--- EXTRACT TO READ Enclosed Below ---
Examples#

Minimal, focused worked examples — one concept per file. Each is runnable end-to-end under myst-nb (cells execute during sphinx-build; outputs render inline in the rendered HTML).

By capability#

Example	Demonstrates	Minimum extras
Metrics + bootstrap	`pr_auc`, `roc_auc`, `brier_score`, `bootstrap_ci` (BCa / percentile)	none
Evaluate harness	`evaluate` orchestrator, `write_run_result`, schema validation	`[dataframe]`
Calibration	Platt + isotonic recalibration, ECE before/after	none
Leakage detection	Exact dupe, normalized-form, label-conflict checks	`[dataframe]`
Claims + gates	`EvidenceGate` composition for release decisions	`[dataframe]`
Paired comparison	`paired_bootstrap_diff`, MDE for two-scorer comparisons	none
Prompt-injection walkthrough	Full pipeline on synthetic OWASP fixtures	`[dataframe]`
PyTorch scorer	Wrapping a PyTorch model as a `Scorer` (skip-execed in CI)	`[dataframe]`, `torch`
Nested seed-split	LODO k-fold × multi-seed × stratified train/val composition	none
Callable embedder for dedup	`EmbeddingCosineStrategy` with `make_minilm_embedder` / custom embedders	`[embeddings]` (optional)
--- End of Enclosed EXTRACT TO READ ---
**WHAT IS NEEDED:**
Using the page on worked examples, answer these questions.
1. When do the cells execute under myst-nb?
2. Which three checks does the "Leakage detection" example demonstrate?
3. What minimum extras are listed for "PyTorch scorer"?
--- DATA EXCERPTS Enclosed Below ---
DFT results

P4mm PbTiO₃(001) slab between two SrO-terminated SrRuO₃(001) electrodes held at the same potential, 13 cation planes thick, ending in TiO2, cubic perovskite SrRuO3 strained to fit the film, abrupt single-domain model, polarity named as it started, planes counted from the interface that the polarization points away from
functional: r2SCAN+rVV10
remark: not checked against measurements; the film lost most of its polarization as it relaxed
layer-resolved density of states at EF for cation layer 1: 0.011 per eV per cation
layer-resolved density of states at EF for cation layer 2: 0.0015 per eV per cation
layer-resolved density of states at EF for cation layer 3: 0.00016 per eV per cation
layer-resolved density of states at EF for cation layer 4: 4e-05 per eV per cation
layer-resolved density of states at EF for cation layer 5: 1.6e-05 per eV per cation
layer-resolved density of states at EF for cation layer 6: 1e-06 per eV per cation

short-circuited CoSi₂(111)/GaN(0001)/CoSi₂(111) capacitor with a wurtzite film and Si-terminated electrodes, 8 cation planes thick, fluorite-type CoSi2 strained to fit the film, abrupt single-domain model, planes counted from the interface that the polarization points away from
functional: r2SCAN+rVV10
remark: not checked against measurements; an electrode reconstructed
layer-resolved density of states at EF for cation layer 1: 0.010 per eV per cation
layer-resolved density of states at EF for cation layer 2: 0.0010 per eV per cation
layer-resolved density of states at EF for cation layer 3: 0.00019 per eV per cation
layer-resolved density of states at EF for cation layer 4: 6.3e-05 per eV per cation
layer-resolved density of states at EF for cation layer 5: 0.00025 per eV per cation
layer-resolved density of states at EF for cation layer 6: 0.0014 per eV per cation

wurtzite GaN(0001) thin-film capacitor with its top and bottom Ir(111) electrodes shorted together, single-domain film of 8 cation layers, sharp interfaces, fcc Ir electrodes strained to the film lattice, layer 1 at the interface P points away from
functional: r2SCAN+rVV10
remark: not checked against measurements
layer-resolved density of states at EF for cation layer 1: 0.038 per eV per cation
layer-resolved density of states at EF for cation layer 2: 0.0036 per eV per cation
layer-resolved density of states at EF for cation layer 3: 0.00056 per eV per cation
layer-resolved density of states at EF for cation layer 4: 0.00018 per eV per cation
layer-resolved density of states at EF for cation layer 5: 0.00050 per eV per cation
layer-resolved density of states at EF for cation layer 6: 0.0029 per eV per cation

wurtzite Al₀.₆₇Sc₀.₃₃N(0001) thin-film capacitor with its top and bottom Cu(111) electrodes shorted together, 8-cation-plane alloy film, zigzag-chain minority-cation order, Cu (fcc) strained to match, abrupt contacts, single-domain state, planes indexed from the contact P points away from
functional: r2SCAN+rVV10
remark: not checked against measurements
layer-resolved density of states at EF for cation layer 1: 0.020 per eV per cation
layer-resolved density of states at EF for cation layer 2: 0.0060 per eV per cation
layer-resolved density of states at EF for cation layer 3: 0.00051 per eV per cation
layer-resolved density of states at EF for cation layer 4: 0.00010 per eV per cation
layer-resolved density of states at EF for cation layer 5: 0.00014 per eV per cation
layer-resolved density of states at EF for cation layer 6: 0.00067 per eV per cation

a shorted capacitor of wurtzite AlN (0001) between O-ended IrO2(101) electrodes, 8 cation planes thick, rutile IrO2 strained to fit the film, single domain, polarized from bottom to top, with one N moved from the film's outermost layer into the electrode at the bottom interface, one per 50 Å², neutral cell, planes counted from the interface that the polarization points away from
functional: r2SCAN+rVV10
remark: not checked against measurements; an electrode reconstructed; the vacancy moved or changed its form; the defect is spread over several sites
layer-resolved density of states at EF for cation layer 1: 0.0059 per eV per cation
layer-resolved density of states at EF for cation layer 2: 0.00039 per eV per cation
layer-resolved density of states at EF for cation layer 3: 4.7e-05 per eV per cation
layer-resolved density of states at EF for cation layer 4: 9e-06 per eV per cation
layer-resolved density of states at EF for cation layer 5: 2.6e-05 per eV per cation
layer-resolved density of states at EF for cation layer 6: 0.00023 per eV per cation

(001)-oriented polar orthorhombic HfO₂ (space group Pca2_1) between short-circuited titanium-terminated TiN(111) electrodes, thickness 6 cation planes, NaCl-type TiN strained to the film, abrupt single-domain model, cubic fluorite as the polarization reference, plane index starting at the interface that P points away from
functional: r2SCAN+rVV10
remark: not checked against measurements
layer-resolved density of states at EF for cation layer 1: 0.22 per eV per cation
layer-resolved density of states at EF for cation layer 2: 0.010 per eV per cation
layer-resolved density of states at EF for cation layer 3: 0.0013 per eV per cation
layer-resolved density of states at EF for cation layer 4: 0.0016 per eV per cation
layer-resolved density of states at EF for cation layer 5: 0.019 per eV per cation
layer-resolved density of states at EF for cation layer 6: 0.29 per eV per cation

short-circuited CoSi₂(111)/Al₀.₇₅Y₀.₂₅N(0001)/CoSi₂(111) capacitor with a wurtzite film and Si-terminated electrodes, 8 cation planes thick, ordered alloy with zigzag chains of the rarer cation, fluorite-type CoSi2 strained to fit the film, abrupt single-domain model, planes counted from the interface that the polarization points away from
functional: r2SCAN+rVV10
remark: not checked against measurements; an electrode reconstructed
layer-resolved density of states at EF for cation layer 1: 0.0088 per eV per cation
layer-resolved density of states at EF for cation layer 2: 0.00092 per eV per cation
layer-resolved density of states at EF for cation layer 3: 0.00011 per eV per cation
layer-resolved density of states at EF for cation layer 4: 2.2e-05 per eV per cation
layer-resolved density of states at EF for cation layer 5: 6.6e-05 per eV per cation
layer-resolved density of states at EF for cation layer 6: 0.00049 per eV per cation

wurtzite ZnO(0001) thin-film capacitor with its top and bottom Pt(111) electrodes shorted together, single-domain film of 8 cation layers, sharp interfaces, fcc Pt electrodes strained to the film lattice, layer 1 at the interface P points away from
functional: r2SCAN+rVV10
remark: not checked against measurements
layer-resolved density of states at EF for cation layer 1: 0.042 per eV per cation
layer-resolved density of states at EF for cation layer 2: 0.0030 per eV per cation
layer-resolved density of states at EF for cation layer 3: 0.00042 per eV per cation
layer-resolved density of states at EF for cation layer 4: 0.00015 per eV per cation
layer-resolved density of states at EF for cation layer 5: 0.00031 per eV per cation
layer-resolved density of states at EF for cation layer 6: 0.0016 per eV per cation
--- End of Enclosed DATA EXCERPTS ---
**WRITTEN ANSWER:**
1. During sphinx-build.
2. Exact dupe, normalized-form and label-conflict checks.
3. `[dataframe]` and `torch`.